WORK TO BE COMPLETED ▸ Whenever a line of the records below contains the word "lithium", copy that line.

MATERIALS PROVIDED ▸
[Start of Attachment]
Calculated properties

Calculations on hexagonal Ba-Ag-Bi compound BaAgBi (P63/mmc, no. 194) with PBE+rVV10L yield an energy of formation of -0.7 eV per atom. With HSE06@PBE, we obtain for a sheet of WSeTe (two layers, turned 180°, Te over Se) a calculated band gap of 1.3 eV. Calculations on orthorhombic Fe-Pd-Pt-Ni compound Fe2PdPtNi4 (Pmm2, no. 25) (superlattice period 1 + 1) with AM05 yield a density of states within about 0.4 eV of the Fermi level of 0.931 states/eV per atom, a spin polarisation near the Fermi level of -56.86 % and a largest spin moment on one atom of 2.958 μB. With LDA, we obtain for rutile VO2 (P42/mnm) a net moment of 0.3 μB per atom. Calculations on a sheet of WSSe with LDA+SOC yield a calculated smallest direct gap of 1.543 eV. Calculations on rhombohedral KNaTaNbO6 (R3, no. 146) (superlattice period 1 + 1) with GGA-PBE yield a volume of 13 Å³ per atom. With PW91, we obtain for monoclinic Sc2V2AlGaAs2 (Pm, no. 6) (superlattice period 1 + 1) a calculated band gap of 0.0 eV. With LDA, we obtain for orthorhombic HfNb2TiSi8 (hafnium niobium titanium silicide) (Amm2, no. 38) a calculated band gap of 0.0 eV. Calculations on a free-standing 2D crystal of CdSiSeTe2 (double layer, interlayer rotation 180°, Te–Te eclipsed across the interface) with LDA (remark: doubtful) yield a density of states within about 0.2 eV of the Fermi level of 0.379 states/eV per atom. Calculations on tetragonal Zr2N (zirconium nitride) (P42/mnm, no. 136) with LDA yield a density of states within about 0.4 eV of the Fermi level of 0.519 states/eV per atom. With SCAN, we obtain for tetragonal In2AsSb (P-4m2, no. 115) (remark: doubtful: it includes the strain energy of another functional's geometry) an energy of formation of -0.2 eV per atom. Calculations on trigonal Fe-Co-Ni compound FeCoNi (P3m1, no. 156) with LDA yield a net moment of 1.6 μB per atom. Experiment gives Fe0.333Co0.333Ni0.333 (alloy, Fm-3m) a saturation moment per atom of 1.702 μB (5 K, SQUID magnetometry). With MACE-MPA-0 (machine-learned potential), we obtain for monoclinic RuPtNi2Si4 (ruthenium platinum nickel silicide) (Pm, no. 6) a bulk modulus of 177 GPa. Calculations on ZrNbCN (R3m) with GGA-PBEsol yield a lattice constant a of 3.186 Å, a lattice constant c of 15.67 Å, a density of 7.604 g/cm³, a mean distance to the nearest neighbour of 2.233 Å and a mean distance from Nb to its 6 nearest neighbours of 2.229 Å. With GGA-PBEsol, we obtain for orthorhombic Mn-Fe-Pt-Ni compound MnFe3Pt2Ni2 (Amm2, no. 38) a density of states within about 0.4 eV of the Fermi level of 1.040 states/eV per atom, a spin polarisation near the Fermi level of -30.59 % and a largest spin moment on one atom of 3.195 μB. Calculations on trigonal HfTiNb2C2N2 (P3m1, no. 156) (superlattice period 1 + 1) with PET-OMAD-S (machine-learned potential) yield a bulk modulus of 262 GPa.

Simulation summary

1. U3NbSb5 (P6_3/mcm, No. 193): DFT-r2SCAN (remark: the magnetic order is undecided) net magnetic moment 0.37 μB/atom
2. CrSeCl (P-3m1): r2SCAN+rVV10 net magnetic moment 1.00 μB/atom
3. Nb2Co3Ga (P6_3/mmc, No. 194): DFT-r2SCAN net magnetic moment 1.07 μB/atom
4. NiNb3N2 (P-6m2, No. 187): DFT-r2SCAN net magnetic moment 0.00 μB/atom
5. TlInS2-III: HSEsol net magnetic moment 0.00 μB/atom
6. V2N3 (Pnma, No. 62): DFT-r2SCAN net magnetic moment 0.14 μB/atom
7. Li3Mn2CoP3 (P4/nmm, No. 129): DFT-r2SCAN net magnetic moment 0.07 μB/atom
8. ScVNiAl (F-43m, No. 216): DFT-PBE net magnetic moment 0.75 μB/atom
Simulation summary

crystal & space group & system & functional & remark & result & observed \\
\hline
C2H9N4O4P & Cc & - & HSE06+D3 & doubtful & electron effective mass 2.98 electron masses & - \\
TiFeN & #129 & - & hybrid DFT (HSE06) & - & theoretical band gap 0.00 eV & - \\
Ta$_3$Ni$_4$ & #139 & - & MS-B86bl & - & density of states within about 0.2 eV of the Fermi level 0.497 states/eV per atom & - \\
InGaAl4Se6 & Cm & +2.25% shear strain between [010] and [001] & r²SCAN+rVV10 & doubtful & electron effective mass 0.56 electron masses & - \\
SrCaZr3O8 & Cm & - & MACE-MPA-0 (machine-learned potential) & - & formation energy -3.40 eV per atom & - \\
3R-copper gallium oxide & - & uniaxial strain ε = +0.75% along [11$\bar{2}$0] & DFT-PBEsol & - & theoretical smallest direct gap 1.631 eV & CuGaO2 (Pna21): optical gap = 1.47 eV (at an unstated temperature, by diffuse reflectance, on a powder) \\
ordered Zn$_{0.75}$Hg$_{0.25}$S$_{0.75}$Se$_{0.25}$ & #38 & - & PBEsol+U & - & electron effective mass 0.12 electron masses & - \\
BaMn$_2$PBi & #107 & - & MACE-MPA-0 (machine-learned potential) & not the ground state & formation energy -0.43 eV per atom & - \\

Crystal, Method, Remark, Dielectric constant κ (static)
amorphous Ge18Se5Si27Te50, r²SCAN, a learned potential made the glass, 13.369
amorphous Hf0.9Sr0.1OxNy (N/(N+O) = 0.17), r²SCAN, a learned potential made the glass, 19.468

Calculated properties

compound	symmetry	case	method	remark	calculated energy band gap [eV]	experimental value
Nb2W2S7Se	P3m1	+3% uniaxial strain along [1-100], other dimensions held	GFN1-xTB (tight binding)	-	0.00	-
Nb2TaP3	Cm, No. 8	Cm order with 50% unlike pairs	PBEsol	-	0.00	-
InSc6YN8	Cmmm, No. 65	-	HSE06	-	1.48	-
YSc2In2N5	I4mm	-	HSE06	-	1.71	-
Au7Nb	Im-3m, No. 229	-	r2SCAN	-	0.00	-
ZrO2	P42/nmc, No. 137	+2.4% biaxial strain in the (001) plane	HSE06@PBE	-	5.59	unstrained ZrO2 (tetragonal, P42/nmc): band gap 5.8 eV
Hg2STe	P3m1	-1% biaxial strain in the (0001) plane	r²SCANh	doubtful: the k-mesh, or the interpolation on it, may be too coarse	0.27	-
ordered TiGe0.5Si1.5	Aem2, No. 39	-	PBEsol	-	0.00	-
CdHgZnS3	P3m1	-	GW (G0W0@LDA)	-	1.15	-
SnC	F-43m, No. 216	on the lattice of TiC	HSE06	-	2.02	-
Hf2BiNaO6	R3, No. 146	-	r²SCAN+rVV10	-	3.68	-
YLaCdO4	I4mm, No. 107	-	PBE	doubtful	0.91	-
Calculated properties

Q: What does MACE-MPA-0 (machine-learned potential) give for Mg3P4Sb2 [P-43m] (ε_biax = +3.6% in the (001) plane)?
A: The average volume per atom is 26.2 Å3/atom.

Task: estimate the rev-vdW-DF2 result for W2Ti2Se7Te [P3m1].
Answer: density of states within about 0.4 eV of the Fermi energy 0.390 states/eV per atom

Computed values

Calculations on the (001) surface of Pt4Sn (space group Imma) (14.7 Å film) with r2SCAN yield a mean distance to the nearest neighbour of 2.721 Å, a distance between the film's outermost nuclei of 13.09 Å and a shortest distance between two atoms of 2.674 Å.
DFT (PBEsol) gives Ba<sub>2</sub>Ca<sub>3</sub>Bi<sub>2</sub>O<sub>2</sub> (P-4m2) an electron band mass of 0.14 m0. HSE06 hybrid DFT predicts that SrCa<sub>5</sub>O<sub>6</sub> (C2/m) (remark: doubtful) has an electron band mass of 0.54 m0. r2SCAN meta-GGA gives MgCd2BeS4 (Pm) an electron band mass of 0.23 m0. HSE06 hybrid DFT gives CaSbAsO<sub>6</sub> (P312) an electron band mass of 0.42 m0. rev-vdW-DF2+U+SOC predicts that LuHBr<sub>2</sub> (P6<sub>3</sub>/mmc) has an electron band mass of 0.80 m0. LDA (VWN) gives MgHfO<sub>3</sub> (magnesium hafnate) (R-3) an electron band mass of 1.97 m0. mTASK predicts that SrGa2O4 (Fd-3m) has an electron band mass of 0.36 m0. DFT (PBEsol) predicts that MgZnSi<sub>2</sub>Sb<sub>2</sub>P<sub>2</sub> (C2) has an electron band mass of 0.17 m0.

r²SCAN+rVV10 run on rhombohedral NaTmS2(0001) on a tetragonal CuAlSe2(101) substrate finished: work of separation per unit area = 0.240 J m⁻², shortest nearest-neighbour distance across the interface = 2.89 Å, interface dipole = -0.640 eV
DFT results

When a dilute Li impurity in Ti3N [R-3c] is calculated with r2SCAN, the solution energy of Li relative to its pure element is 1.73 eV, the ΔH_sol(Li) at saturation is 1.73 eV and the change in crystal volume on incorporating a single lithium impurity is -1.7 Å3.
When a dilute Li solute in YZr2N3 [I4/mmm] is calculated with r2SCAN, the solution energy of Li relative to its pure element is -1.11 eV, the ΔH_sol(Li) at saturation is -0.01 eV and the change in crystal volume on incorporating a single lithium impurity is -0.9 Å3.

First-principles data

N on O's site in amorphous InGaZnO4 of low density (5.24 g/cm³), at an O site originally bonded to Zn at 1.99 Å, Zn at 2.00 Å, In at 2.05 Å, In at 2.16 Å, Fermi level at the conduction band minimum, against ½N2 and ½O2 | DD-PBE0 (remark: a learned potential made the glass; not checked against measurements, and a related check on crystals missed; one site in one model) | formation energy in charge state +1: 6.20 eV | formation energy in charge state -1: 3.31 eV
α-cristobalite SiO2(101) with 4.9 single silanols per nm², Hf atom (in Cl2HHfO; bonded to O and 2 Cl, and to 2 O of the surface) of the adsorbed product of the step O-HfCl3* + H2O → O-HfCl2(OH)* + HCl (earlier: HfCl4 binds at O-H and loses Cl as HCl), coverage 0.61 per nm² | PBEsol ΔSCF on r2SCAN+rVV10 geometries (remark: not checked against measurements; the product may have lower forms; less sure for a transition metal in a compound) | Hf 4f7/2 binding energy shift relative to Hf bonded to 4 Cl in gas-phase HfCl4: -0.97 eV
{"compound": "Sn8NiSr7O24", "space_group": "Pm, monoclinic", "method": "r2SCANh", "E_f [eV/atom]": -2.33}
{"compound": "wurtzite CdTe", "method": "r2SCAN+rVV10", "E_f [eV/atom]": -0.52, "experiment": "CdTe (zincblende, F-43m): formation enthalpy = -100.5 kJ/mol (298.15 K)"}
{"compound": "Nb2TiBaGe2Sb2", "space_group": "Fmmm, orthorhombic", "method": "r2SCAN+rVV10", "calculated E_gap [eV]": 0.00}
{"compound": "Li2Sr3Sc2O5Te2", "space_group": "I4/mmm", "method": "r2SCAN meta-GGA", "E_f [eV/atom]": -2.79}
{"compound": "AgPt", "space_group": "P-6m2, hexagonal", "method": "DFT (PBEsol)", "crystallographic density Dx [g/cm^3]": 16.06, "decomposition energy ΔEd (compound minus competing phases) [meV/atom]": 13, "DOS at EF [per eV per atom]": 0.41}
{"compound": "CuSc2LiRb4P4", "space_group": "P-42m, tetragonal", "method": "r2SCAN+rVV10", "rigidity modulus [GPa]": 19, "elastic modulus (E) [GPa]": 48}
{"compound": "CuIn17Sb6S36", "space_group": "Pm", "method": "HSEsol", "magnetic moment per atom [μB per atom]": 0.00}
{"compound": "pyrochlore Cd2Sb2O7", "system": "(2 1 1) surface plane", "method": "r2SCAN meta-GGA", "remark": "may be polar", "surface energy per unit area [J/m²]": 1.75}
{"compound": "Zn15SnC16N32", "space_group": "C2, monoclinic", "system": "(0 2 1) surface plane", "method": "r2SCAN meta-GGA", "surface energy per unit area [J/m²]": 0.34}
{"compound": "Sn3Se", "space_group": "Pmm2, orthorhombic", "method": "r2SCAN+rVV10", "calculated E_gap [eV]": 0.00}
{"compound": "SnSr4NaSe2S2", "space_group": "P2/c, monoclinic", "method": "r2SCAN meta-GGA", "magnetic moment per atom [μB per atom]": 0.00}
{"compound": "beta-V2O5", "method": "r2SCAN+rVV10", "bulk modulus [GPa]": 66, "experiment": "V2O5 (Pmmn): bulk modulus = 50 GPa"}
{"compound": "Be3ZnO4", "space_group": "I-42m, tetragonal", "method": "r2SCAN meta-GGA", "E_f [eV/atom]": -2.56}
{"compound": "ZnTiB2O6", "space_group": "R-3, rhombohedral", "method": "r2SCAN meta-GGA", "magnetic moment per atom [μB per atom]": 0.00}
{"compound": "Ni2Zr2Hf", "space_group": "P4/mbm, tetragonal", "system": "(3 1 0) surface plane, ISPIN = 1", "method": "r2SCAN meta-GGA", "surface energy per unit area [J/m²]": 1.96}
{"compound": "GaZnCa2", "space_group": "Pmc21, orthorhombic", "system": "(0 1 1) surface plane", "method": "RPBE", "RPBE molecular adsorption energy of NH3 [eV]": -0.64}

Calculated properties

According to r2SCAN+rVV10, CH3NH3SnBr3 [Pm, No. 6] has a convex hull distance ΔE_hull of 41 meV atom⁻¹, a cohesive energy per atom of 3.39 eV per atom, a density ρ of 3.25 g/cm^3 and an E_form (SOC) of -0.518 eV per atom.

According to r²SCAN, AlCo2Mg2 [Immm, No. 71] has an absolute value of eQV_zz/h at the cobalt nucleus of 31.1 MHz, a highest Co NQR frequency of 6.47 MHz, an electric field gradient (EFG) Vzz at aluminum nuclei of 5.15 ×10²¹ V/m², an asymmetry parameter of the electric field gradient at Al of 0.71, an absolute value of eQV_zz/h at the aluminum nucleus of 18.3 MHz and a highest Al NQR frequency of 5.07 MHz.

According to r²SCAN, La4Sr3O9 [R3, No. 146] has a La–O nearest-neighbor distance of 2.30 Å and a Sr–O nearest-neighbor distance of 2.44 Å.

According to r²SCAN, MgScYLa [F-43m, No. 216] has a Bader partial charge averaged over La sites of 0.41 e, a Bader partial charge averaged over Y sites of 0.85 e, a Bader partial charge averaged over Sc sites of -1.28 e and a Bader partial charge averaged over Mg sites of 0.02 e.

According to r²SCAN, Sn4PtRh3Sr2 [P-4m2, No. 115] has a ρλ along the worst axis of 37.7 ×10⁻¹⁶ Ω m².

According to r2SCAN+rVV10, RbSbS2 [P-1, No. 2] has a bulk modulus B0 of 22 GPa.

According to r²SCAN, AuPtMg [Cmcm, No. 63] has a Fermi-level density of states g(EF) in the presence of SOC of 0.32 per eV per atom.

According to HSE06, ZnSrKF6 [Imma, No. 74] has a highest Zn on-site moment magnitude within atom-centered spheres of 0.30 Bohr magnetons and a highest F on-site moment magnitude within atom-centered spheres of 0.17 Bohr magnetons.

At the r2SCAN+U+rVV10 level, FeTlRbBr4 [P21, No. 4] shows a largest spin magnetic moment in an atom-centered sphere of 3.52 Bohr magnetons, an average spin splitting in the highest 1 eV of occupied states of 0.008 eV, a splitting between spin-up and spin-down bands averaged over the bottom 1 eV of empty states of 0.004 eV and an energy of the lowest competing magnetic order relative to the lowest altermagnetic order of -0.1 meV per magnetic atom.

According to r²SCAN, NiIr2 [P-3m1] has a Ni-3d N(EF) per eV per Ni atom of 1.24 and an Ir-5d N(EF) per eV per Ir atom of 0.88.

According to r²SCAN, Nb9O25As [C2, No. 5] has a b-axis hole effective mass of 3.5 m0, a hole band mass in a direction inclined at 3° to [001] of 10 m0 and a mh* (3° from a*) of 11 m0.

At the r²SCAN level, Rh3Sr2Ge5 [Ibam, No. 72] shows a plasma energy ħω_p of 2.50 eV, a r.m.s. Fermi speed of 3.28 ×10⁵ m/s, a ρλ of 28.4 ×10⁻¹⁶ Ω m², a minimum plasma frequency of 2.31 eV, a plasma frequency along the direction where it is highest of 2.79 eV and a product of resistivity and electron mean free path along the most favourable axis of 22.8 ×10⁻¹⁶ Ω m².

At the r2SCAN+rVV10 level, RbNaTl2Cl4 [P2/m] shows an energy spacing of the two uppermost valence bands of 0.58 eV.

According to r²SCAN, GaCo4Se8 [F-43m, No. 216] (remark: metallic, and in good metals electrons carry most of the heat) has a bulk/shear modulus ratio of 3.93, a longitudinal wave velocity of 3.94 km/s, a shear sound velocity of 1.72 km/s, a mean acoustic wave velocity of 1.94 km/s, a θD of 215 K and a minimum lattice thermal conductivity of 0.57 W/m·K.

At the r2SCAN+rVV10 level, CdAg3Na3Br8 [R-3m, No. 166] shows a volume of 26.0 A^3/atom.

According to r2SCAN+U, MnEuRbO3 [Cmcm, No. 63] has a ΔHf of -2.29 eV per atom.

Simulation summary

At the DFT-HSE06 level, PbLi₂GeS₄ (space group I4̄2m) shows a formation energy from the elements of -0.9 eV per atom. At the TM level, Pd₂CoSi₆ (space group P3̄m1) shows a formation energy from the elements of -0.3 eV per atom. According to DFT-PBEsol, WMoPt2 (space group Pmmm) has a formation energy from the elements of -0.3 eV per atom. At the rVV10 level, BiSAt (space group P2₁/m) shows a formation energy from the elements of -0.5 eV per atom. According to DFT-PBEsol, Pb₃SnCl₈ (space group Cm) has a formation energy from the elements of -1.2 eV per atom. At the PET-MAD-S 1.6 (machine-learned potential) level, HgPb₂Se₂Te (space group P3̄m1) shows a formation energy from the elements of -0.4 eV per atom. According to DFT-r2SCAN, HfTiZn4Al2 (space group P-6m2) has a formation energy from the elements of -0.1 eV per atom. At the DFT-HSE06 level, VWO₄ (space group Imm2) (remark: doubtful) shows a formation energy from the elements of -2.2 eV per atom. According to DFT-HSE06, BaSrLa2Au4Sn4 (space group C2/m) has a formation energy from the elements of -0.8 eV per atom. At the DFT-PBEsol level, Pd₅Hf (space group Cmmm) shows a formation energy from the elements of -0.6 eV per atom. At the MS0 level, Ba₃SeTe₂ (space group P3̄m1) shows a formation energy from the elements of -2.1 eV per atom. At the SevenNet-l3i5 (machine-learned potential) level, SrAu2O2 (space group I41/amd) shows a formation energy from the elements of -1.1 eV per atom.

Simulation summary

Mo₂NbTa₂C₅ (I4/mmm, #139), -3% (001) biaxial strain by PBE => average DOS within approximately ±0.2 eV of the Fermi level 0.351 states/eV per atom, E(ε) − E(0) 55.00 meV/atom, mean biaxial stress (tension positive) -28.49 GPa
δ-SnAu, applied [0001]–[112̄0] shear of +1.5% by PBEsol => average DOS within approximately ±0.2 eV of the Fermi level 0.319 states/eV per atom, average band velocity magnitude at EF 11.37 10⁵ m/s, E(ε) − E(0) 0.407 meV/atom, τ_shear 0.408 GPa
AlInTe₃ (Cm, #8) by r²SCAN+D4 => average DOS within approximately ±0.2 eV of the Fermi level 0.215 states/eV per atom
Pt₄TiBa (F4̄3m, #216) by PBE (remark: doubtful) => average DOS within approximately ±0.2 eV of the Fermi level 0.826 states/eV per atom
[End of Attachment]
OUTPUT OF THE TASK ▸
When a dilute Li impurity in Ti3N [R-3c] is calculated with r2SCAN, the solution energy of Li relative to its pure element is 1.73 eV, the ΔH_sol(Li) at saturation is 1.73 eV and the change in crystal volume on incorporating a single lithium impurity is -1.7 Å3.
When a dilute Li solute in YZr2N3 [I4/mmm] is calculated with r2SCAN, the solution energy of Li relative to its pure element is -1.11 eV, the ΔH_sol(Li) at saturation is -0.01 eV and the change in crystal volume on incorporating a single lithium impurity is -0.9 Å3.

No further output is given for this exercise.